This mornings New York Times, front page headline reads: “Obama Orders Treasury Chief to Try to Block A.I.G. Bonuses,” (Cooper, Helene, March 16, 2009). It follows by a day another article that lays out the dynamics of an important sideshow in the financial mess, the one between the government and the Wall Street execs that apparently feel no shame in claiming their bonuses from a job terribly done, “Bracing for a Backlash Over Wall Street Bailouts,” Nagourney, Adam, March 15, 2009. This economy, which seems to be hurdling toward a depression, is serious business for most of us. One of the few ways to endure the threat of economic catastrophe is to appreciate the event as theater and to be intrigued by how the negotiations are played out, both personally and professionally.
So let me see if I understand: my tax dollar are going to pay for the bailout of the S.O.B.’s at AIG—the huge conglomerate insurance corporation— that profited mightily from the half-assed sub-prime mortgage scam that contributed mightily to the collapse of the economy, and they are giving millions of dollar in bonuses to those slick operators in the financial division?
As a lawyer and mediator, I have been thoroughly trained up in the rationalist thinking frame. I tend to be more inclined to remain calm and dispassionate, always ready to put pencil to paper for an objective “cost-benefit’ analysis, and ever looking for the interests and needs of the parties, and earnestly seeking to steer them away from their worst instinct of positional bargaining. I stand for the principles of settling conflicts in a business like, common sense manner, and looking to the future, not the past. President Obama offered words of wisdom in his address to Congress last month that resonated in both my professional and personal heart: “…in a time of crisis, we cannot afford to govern out of anger….”
BUT, I’M PISSED. These guys don’t deserve a dime. And when I hear how they need to be ‘retained’ because they are “the best and the brightest…..,” I get enraged. My dog Bean’s worried look, who doesn’t know what I’m screaming about, takes it personally and serves to check my total meltdown.
I don’t want to entirely abandon the “Myth of Rationality”—the belief that people can be logical and deliberate in their decision making—seared into my head, but I’m convinced that sometimes a strategically well placed and well timed flash of ‘irrational’ anger is called for, necessary and even useful in negotiation. In any event, I’m not in the mood to be, or even try to be, “a cool headed reasoner.”

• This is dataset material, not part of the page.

"H -0.743 -0.623 2.461"], "the products' complex": ["O -0.929 2.362 -1.026", "Si -1.588 1.338 -2.095", "O -1.412 -0.230 -1.686", "N 1.207 -1.335 -1.190", "Si 2.398 0.056 -1.211", "F -3.177 1.650 -2.198", "O 1.245 0.395 2.677", "O 0.571 -1.927 1.466", "O -1.877 -0.948 0.819", "O -1.018 1.555 1.539", "H 0.500 0.923 2.305", "H -1.021 1.563 -3.425", "H 1.508 -2.135 -1.763", "H 1.043 -1.688 -0.212", "H 2.444 0.524 -2.609", "H 3.680 -0.506 -0.747", "H 1.837 1.057 -0.291", "H -0.952 2.141 -0.053", "H 0.904 -1.146 1.984", "H 2.047 0.794 2.307", "H -1.677 -0.540 -0.769", "H 0.270 -1.039 -1.537", "H 0.807 -2.720 1.970", "H -2.660 -1.449 1.092", "H -1.085 -1.464 1.114", "H -1.479 0.690 1.416", "H -1.587 2.080 2.124"]}, "run_times": ["search by a learned potential (OrbMol-v2) plus a model of solvation (27 atoms): 530 s on 32 vCPUs (AMD EPYC).", "convergence of saddles, with the descents to their ends, by B3LYP-D4 in C-PCM water, in PySCF, 5 runs (27 atoms): 488 to 855 s each on 8 vCPUs (AMD EPYC, Intel Xeon).", "relaxation of the lowest candidates by B3LYP-D4 in C-PCM water, in PySCF, 3 runs (27 atoms): 288 to 357 s each on 8 vCPUs (AMD EPYC, Intel Xeon).", "vibrations by B3LYP-D4 in C-PCM water, in PySCF, 5 runs (27 atoms): 750 to 958 s each on 16 vCPUs (AMD EPYC, Intel Xeon).", "search by a learned potential (OrbMol-v2) plus a model of solvation, 2 runs (12 to 15 atoms): 86 to 392 s each on 16 vCPUs (AMD EPYC).", "relaxation of the lowest candidates by B3LYP-D4 in C-PCM water, in PySCF, 5 runs (2 to 15 atoms): 12 to 165 s each on 4 vCPUs (AMD EPYC, Intel Xeon).", "vibrations by B3LYP-D4 in C-PCM water, in PySCF, 5 runs (2 to 15 atoms): 7 to 311 s each on 4 vCPUs (AMD EPYC).", "search by a learned potential (OrbMol-v2) plus a model of solvation, 3 runs (2 to 7 atoms): 11 to 138 s each on 4 vCPUs (AMD EPYC).", "def2-TZVPD single points in PySCF, in four functionals in SMD water, and in ωB97M-V also in C-PCM and a vacuum, 10 runs (2 to 27 atoms): 11 to 951 s each on 4 vCPUs (AMD EPYC)."]}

Anyway, most peoples’ brains and thinking isn’t the rational, computer like operation they would like to think it is. When I hear about AIG, just like most people, the neuro-chemical reactions in my head are to either try my damndest to ignore the situation, or to fight. Right now, a fight sounds good. With my house foreclosure a potential risk, the idea of those faceless Wall Street smart guys losing their bonus, somewhat soothes me. Revenge, I’ve learned, still has a necessary place as it always has had in human evolution. I realize, of course, that everybody loses in the deal, but at least I could scruff up those greedy bastards a bit. My reptilian brain says force AIG into bankruptcy and let’s see what happens? I’m in no mood to be rational, despite all my training, inclinations and whatever principles I have left.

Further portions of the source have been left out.